Just because projects have been brought to a halt around the world doesn’t mean that creatives must stop creating altogether, she says. In times of war and economic depression the creative industry experienced a boom because people turned to film, music, theatre and dance for some relief. Similarly, these unprecedented times we’re living in present creatives with the opportunity to prove how valuable the creative industries are in terms of generating income through online concerts, streaming film content and impacting the mindset of persons in a positive way. It calls for innovation on the part of creatives.

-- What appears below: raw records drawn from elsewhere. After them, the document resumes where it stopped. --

Compound, System, Theory, Remark, Result
a-In-Ga-O (cation ratio In:Ga = 1:2), "O atom (bonded to 1 In and 2 Ga; 3.88 Å from the defect) at an O vacancy (charge +2; the missing O was bonded to 2 In and 1 Ga; nearest metals Ga at 2.1 Å, In at 2.4 Å, In at 2.7 Å, Ga at 3.0 Å and Ga at 3.4 Å)", HSE06 on r2SCAN geometries, such values missed their lab check; a learned potential made the glass, ¹⁷O QCC (C_Q) -5.97 MHz
a-In-Zn-O (cation ratio In:Zn = 2:1), "O atom (bonded to 4 In; 2.46 Å from the defect) at interstitial H (charge -1; as H on metal; nearest metals In at 1.9 Å, In at 1.9 Å, In at 3.0 Å, In at 3.1 Å and In at 3.4 Å)", LAK on r2SCAN geometries, such values missed their lab check; a learned potential made the glass; the structure isn't a minimum in HSE06; usually not the lowest form at this charge, ¹⁷O QCC (C_Q) -1.88 MHz
low-density non-crystalline InGaZnO4 (mass density 5.53 g/cm³), "O atom (bonded to 1 In and 3 Zn; 3.90 Å from the defect) at an O vacancy (charge +2; the missing O was bonded to 1 Ga and 3 Zn; nearest metals Ga at 2.3 Å, Zn at 2.6 Å, Zn at 3.1 Å, Zn at 3.5 Å and Ga at 3.6 Å)", r2SCAN meta-GGA, "such values missed their lab check; a learned potential made the glass; the sign means little, as η is near 1", ¹⁷O QCC (C_Q) 3.25 MHz; asymmetry parameter η of the electric field gradient tensor 0.93
amorphous phase of In-Ga-Zn-O with 2:1:3 cation stoichiometry, "O atom (bonded to 3 In and 1 Zn; 2.56 Å from the defect) at interstitial H (charge +1; as a hydroxyl; nearest metals Ga at 2.4 Å, In at 2.6 Å, In at 2.7 Å, In at 2.8 Å and In at 3.1 Å)", LAK on r2SCAN geometries, such values missed their lab check; a learned potential made the glass, ¹⁷O QCC (C_Q) -1.98 MHz
amorphous phase of In-Ga-Zn-O with 1:1:4 cation stoichiometry, "O atom (neighbours Zn at 2.02 Å (which has 5 O), Zn at 2.04 Å (4 O), In at 2.11 Å (4 O), Zn at 2.19 Å (6 O); 2.56 Å from the defect) at interstitial H (charge -1; as H on metal; nearest metals Zn at 1.7 Å, In at 1.8 Å, Zn at 2.6 Å, Ga at 3.2 Å and Zn at 3.2 Å)", HSE06 on r2SCAN geometries, such values missed their lab check; a learned potential made the glass; usually not the lowest form at this charge, ¹⁷O QCC (C_Q) 3.54 MHz; asymmetry parameter η of the electric field gradient tensor 0.83
amorphous phase of In-Ga-Zn-O with 1:1:2 cation stoichiometry, "O atom (bonded to 1 Ga and 2 Zn; 2.75 Å from the defect) at an O vacancy (charge +2; the missing O was bonded to 1 In and 3 Zn; nearest metals In at 2.1 Å, Zn at 2.3 Å, Zn at 2.5 Å, Zn at 2.8 Å and Ga at 3.4 Å)", HSE06 on r2SCAN geometries, such values missed their lab check; a learned potential made the glass, ¹⁷O QCC (C_Q) 5.15 MHz
amorphous In-Ga oxide (In:Ga = 2:1), "O atom (neighbours Ga at 1.88 Å (which has 4 O), Ga at 1.90 Å (4 O), In at 2.13 Å (5 O); 2.63 Å from the defect) at interstitial H (charge -1; as H on metal; nearest metals In at 1.9 Å, Ga at 2.4 Å, In at 2.6 Å, Ga at 2.9 Å and In at 3.0 Å)", HSE06 on r2SCAN geometries, such values missed their lab check; a learned potential made the glass; usually not the lowest form at this charge, ¹⁷O QCC (C_Q) -4.39 MHz; asymmetry parameter η of the electric field gradient tensor 0.45
amorphous phase of In-Ga-Zn-O with 4:2:3 cation stoichiometry, "O atom (bonded to 3 In and 1 Zn; 3.06 Å from the defect) at interstitial H (charge +1; as a hydroxyl; nearest metals Ga at 2.4 Å, In at 2.7 Å, Ga at 2.8 Å, In at 2.8 Å and In at 2.8 Å)", r2SCAN meta-GGA, such values missed their lab check; a learned potential made the glass, ¹⁷O QCC (C_Q) 2.16 MHz; asymmetry parameter η of the electric field gradient tensor 0.45
amorphous Ga-Zn oxide (Ga:Zn = 2:1), "O atom (bonded to 1 Ga and 2 Zn at 1.81 to 1.94 Å), defect-free, quenched sample 1", r2SCAN meta-GGA, such values missed their lab check; a learned potential made the glass, ¹⁷O QCC (C_Q) 5.13 MHz; asymmetry parameter η of the electric field gradient tensor 0.76
a-In-Zn-O (cation ratio In:Zn = 1:2), "O atom (bonded to 1 In and 3 Zn at 1.95 to 2.27 Å) (the lower in coupling of 2 such), defect-free, melt-quenched sample 2", LAK on r2SCAN geometries, such values missed their lab check; a learned potential made the glass, ¹⁷O QCC (C_Q) -2.22 MHz
amorphous In-Ga-Zn oxide (In:Ga:Zn = 5:1:6), "O atom (neighbours In at 2.11 Å (which has 5 O), In at 2.24 Å (6 O), In at 2.25 Å (5 O), In at 2.26 Å (5 O); 3.46 Å from the defect) at interstitial H (charge -1; as H on metal; nearest metals In at 1.9 Å, In at 2.0 Å, In at 2.2 Å, Zn at 2.9 Å and In at 3.5 Å)", r2SCAN meta-GGA, such values missed their lab check; a learned potential made the glass; usually not the lowest form at this charge; includes a lasting rearrangement of the glass, ¹⁷O QCC (C_Q) -2.16 MHz; asymmetry parameter η of the electric field gradient tensor 0.83
amorphous In-Zn oxide (In:Zn = 1:1), "O atom (bonded to 3 In and 1 Zn; 3.76 Å from the defect) at interstitial H (charge -1; as H on metal; nearest metals In at 1.8 Å, Zn at 2.3 Å, Zn at 2.6 Å, Zn at 2.7 Å and In at 3.2 Å)", r2SCAN meta-GGA, such values missed their lab check; a learned potential made the glass; usually not the lowest form at this charge, ¹⁷O QCC (C_Q) 3.93 MHz; asymmetry parameter η of the electric field gradient tensor 0.63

Simulation summary

LaP2 (space group Fm-3m) was studied in DFT-HSE06, where its cell volume per atom equals 26 Å³/atom. Experimentally, LaP2 (Cc) has a volume of 22.77 Å³/atom (diffraction).

Within PBEsol+D3(BJ)+SOC, C$_{3}$H$_{12}$InN (space group No. 160) (at a pressure of 3 GPa) is found to have a cell volume per atom of 8 Å³/atom.

Pb2CdZnSe4 (space group Pm) was studied in PET-OMat-S (machine-learned potential), where its formation energy from the elements equals -0.5 eV atom⁻¹.

Within DFT-HSE06, Li9Mg2CdO3 (space group P-3m1) (on the lattice of Li9Mg2CoO3) is found to have a theoretical band gap of 0.0 eV.

CaPdBN (space group No. 129) (ε$_{biax}$ = +2% in the (110) plane) was studied in DFT-r2SCAN, where its cell volume per atom equals 14 Å³/atom.

L10-ordered PtFe was studied in DFT-PBEsol (remark: not the ground state), where its lattice constant a equals 2.700 angstrom, its c equals 3.653 angstrom, its theoretical density equals 15.65 g/cm^3 and its mean distance to the closest neighbouring atom equals 2.642 angstrom. Experiment gives it a = 2.719, c = 3.722 Å (CuAu type (L1_0), primitive tetragonal cell, c/a = 1.369). Experiment gives PtFe (tetraferroplatinum, tetragonal, P4/mmm) a density of 15.16 g/cm³.

C$_{8}$H$_{12}$ (space group No. 15) (at a pressure of 4 GPa) was studied in r2SCAN+D3(BJ), where its conduction-band effective mass equals 1.08 m_e.

NaLi$_{5}$O$_{6}$ (space group No. 155) was studied in r2SCAN+D3(BJ) (remark: doubtful: it includes the strain energy of another functional's geometry), where its formation energy from the elements equals -1.5 eV atom⁻¹.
First-principles data

With r2SCAN, we obtain for C4 Ge7 Sn1 [Cm, no. 8] (remark: doubtful: it includes the strain energy of another functional's geometry) an energy of formation of 0.5 eV/atom. Calculations on Si4 Ti1 W1 Zr2 [Pm, no. 6] with r2SCAN yield a calculated band gap of 0.0 eV.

Within r2SCAN with semicore states, an O atom (bonded to 3 In and 1 Zn at 2.06 to 2.30 Å) (the lower in coupling of 2 such) in a-InGaZnO4 obtained at a quenching rate of 270 K ps⁻¹ (defect-free, quenched sample 4) (remark: such values missed their lab check; a learned potential made the glass; the sign means little, as η is near 1) is found to have an oxygen-17 quadrupolar coupling C_Q of 1.85 MHz.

crystal & space group & observed & method & remark & result \\
\hline
UNi2Ge2 & I4/mmm, tetragonal & - & DFT (r2SCAN) & - & largest atomic moment 2.36 μB; magnetisation 0.00 T; size of the spin polarisation at Fermi level 0.0 %; lead of parallel spins over the best other order -250 meV per magnetic atom \\
RbReNCl5 & I4/mmm, tetragonal & - & r2SCAN+rVV10 & - & largest atomic moment 0.94 μB; magnetisation 0.00 T; lead of parallel spins over the best other order -116.3 meV per magnetic atom \\
cubic Laves phase TiCo2 & - & - & DFT (PBE) & - & largest atomic moment 0.69 μB; magnetisation 0.32 T; size of the spin polarisation at Fermi level 29 % \\
Cr3F8 & Immm, orthorhombic & - & DFT (r2SCAN) & - & largest atomic moment 3.01 μB; magnetisation 0.00 T; lead of parallel spins over the best other order -7 meV per magnetic atom \\
Mn3Co6Ge2As & P-3m1 & - & DFT (r2SCAN) & - & largest atomic moment 3.27 μB; magnetisation 1.34 T; size of the spin polarisation at Fermi level 97 %; lead of parallel spins over the best other order 108 meV per magnetic atom \\
CeSi2 & I41/amd & - & BEEF-vdW & the magnetic order is undecided & largest atomic moment 0.54 μB; magnetisation 0.12 T; size of the spin polarisation at Fermi level 45 %; lead of parallel spins over the best other order 2 meV per magnetic atom \\
chromous fluoride & P2_1/c, monoclinic & ordered moment = 4 μB (distorted rutile, for Cr) & PBE0 & - & largest atomic moment 3.12 μB; magnetisation 0.00 T; lead of parallel spins over the best other order -4 meV per magnetic atom \\
NaSr2RhO6 & P2_1/c, monoclinic & - & DFT (PBEsol) & the magnetic order is undecided & largest atomic moment 0.68 μB; magnetisation 0.00 T; size of the spin polarisation at Fermi level 0.0 %; lead of parallel spins over the best other order 0.0 meV per magnetic atom \\
LiCo3O5 & P-1, triclinic & - & r2SCAN+U & - & largest atomic moment 2.97 μB; magnetisation 0.00 T; lead of parallel spins over the best other order -5 meV per magnetic atom \\
CrVCl4 & C2/c, monoclinic & - & r2SCAN+U+rVV10 & - & largest atomic moment 3.44 μB; magnetisation 0.00 T; lead of parallel spins over the best other order -27 meV per magnetic atom \\
Mn3FeTe4 & I-42m & - & r2SCAN+rVV10 & the magnetic order is undecided & largest atomic moment 4.32 μB; magnetisation 0.05 T; lead of parallel spins over the best other order -134 meV per magnetic atom \\
YTi2VGe & P4/nmm, tetragonal & - & DFT (PBE) & - & largest atomic moment 0.13 μB; magnetisation 0.05 T; size of the spin polarisation at Fermi level 20 %; lead of parallel spins over the best other order 16 meV per magnetic atom \\
Hg2MnUO6 & C2, monoclinic & - & r2SCAN+U & - & largest atomic moment 4.15 μB; magnetisation 0.00 T; lead of parallel spins over the best other order -5 meV per magnetic atom \\
Cs2CoCl4 & Pnma & ordered moment = 1.7 μB (orthorhombic Pnma, single crystal, for Co, 0.08 K, single-crystal neutron diffraction) & r2SCAN+U+rVV10 & - & largest atomic moment 2.56 μB; magnetisation 0.00 T; lead of parallel spins over the best other order -1 meV per magnetic atom \\
Mn3Os3Si2P & P-62m, hexagonal & - & DFT (r2SCAN) & - & largest atomic moment 3.70 μB; magnetisation 1.20 T; size of the spin polarisation at Fermi level 68 %; lead of parallel spins over the best other order 43 meV per magnetic atom \\
Y2ScAs2 & P4/mbm & - & DFT (r2SCAN) & - & largest atomic moment 0.21 μB; magnetisation 0.08 T; size of the spin polarisation at Fermi level 45 % \\
SrLa3ZnNiO8 & P4mm & - & r2SCAN+U & the magnetic order is undecided & largest atomic moment 1.33 μB; magnetisation 0.09 T; size of the spin polarisation at Fermi level 62 %; lead of parallel spins over the best other order 0.0 meV per magnetic atom \\
NaCuMn2F8 & P-1, triclinic & - & DFT (r2SCAN) & - & largest atomic moment 4.00 μB; magnetisation 0.62 T; lead of parallel spins over the best other order -41 meV per magnetic atom \\
GdTaC2 & R-3m, rhombohedral & - & DFT (r2SCAN) & the magnetic order is undecided & largest atomic moment 6.92 μB; magnetisation 0.00 T; size of the spin polarisation at Fermi level 0.0 %; lead of parallel spins over the best other order -2 meV per magnetic atom \\
Ce3S4 & I-43d & - & DFT (PBE) & - & largest atomic moment 1.06 μB; magnetisation 0.29 T; size of the spin polarisation at Fermi level 96 %; lead of parallel spins over the best other order 33 meV per magnetic atom \\
Gd2Ta3CN4 & P63/mmc & - & DFT (r2SCAN) & - & largest atomic moment 6.87 μB; magnetisation 0.00 T; size of the spin polarisation at Fermi level 0.0 %; lead of parallel spins over the best other order -2 meV per magnetic atom \\
BaCrO3 & P6_3/mmc, hexagonal & - & DFT (r2SCAN) & - & largest atomic moment 1.67 μB; magnetisation 0.34 T; size of the spin polarisation at Fermi level 100 %; lead of parallel spins over the best other order 4 meV per magnetic atom \\
WMoCl4F2 & Cm, monoclinic & - & r2SCAN+rVV10 & - & largest atomic moment 1.13 μB; magnetisation 0.00 T \\
La3GdO4Cl4 & P4mm, tetragonal & - & r2SCAN+D3 & - & largest atomic moment 6.86 μB; magnetisation 0.36 T; lead of parallel spins over the best other order 0.0 meV per magnetic atom \\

DFT results

formula & space group & system & method & lowest optical phonon at the zone centre (negative if imaginary) [cm⁻¹] \\
\hline
Ta3ZrW2 & P4/mmm & +3% uniaxial strain along [001] & r2SCAN & 58.35 \\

“I would say to creatives who are fearful at this time to open their mind to other possibilities. Even if you haven’t been able to work and earn an income, you still have life which means you have the ability to create…and then there’s the potential to collaborate. In producing something you and other creatives can come to a collaborative agreement where everyone has a stake in any economic outcome of the production through their collaborative efforts,” says Stephenson who is also a director of CreativeTT. “It might also be an opportunity for learning; you can use this downtime to educate yourself, there are a lot of free online courses so that by the time we get back to the new normal, you have a new skill, a new ability to market yourself. I think it’s really an opportunity for us to see a different way of doing things. In doing things collaboratively and virtually we are lessening our carbon footprint which is better for ourselves and the environment in which we exist.”

It is especially important at a difficult time such as this that artistes maximise the potential of their catalogue of work whether that may be film, music or art.

That’s where Stephenson comes in; as a creative industries consultant, it’s part of her job to help artistes make a sustainable living through creative expression.

Stepping out with Fate

The combination of her life experiences as a performer, producer and writer as well as her background in insurance and law has made her well suited for the role she plays today.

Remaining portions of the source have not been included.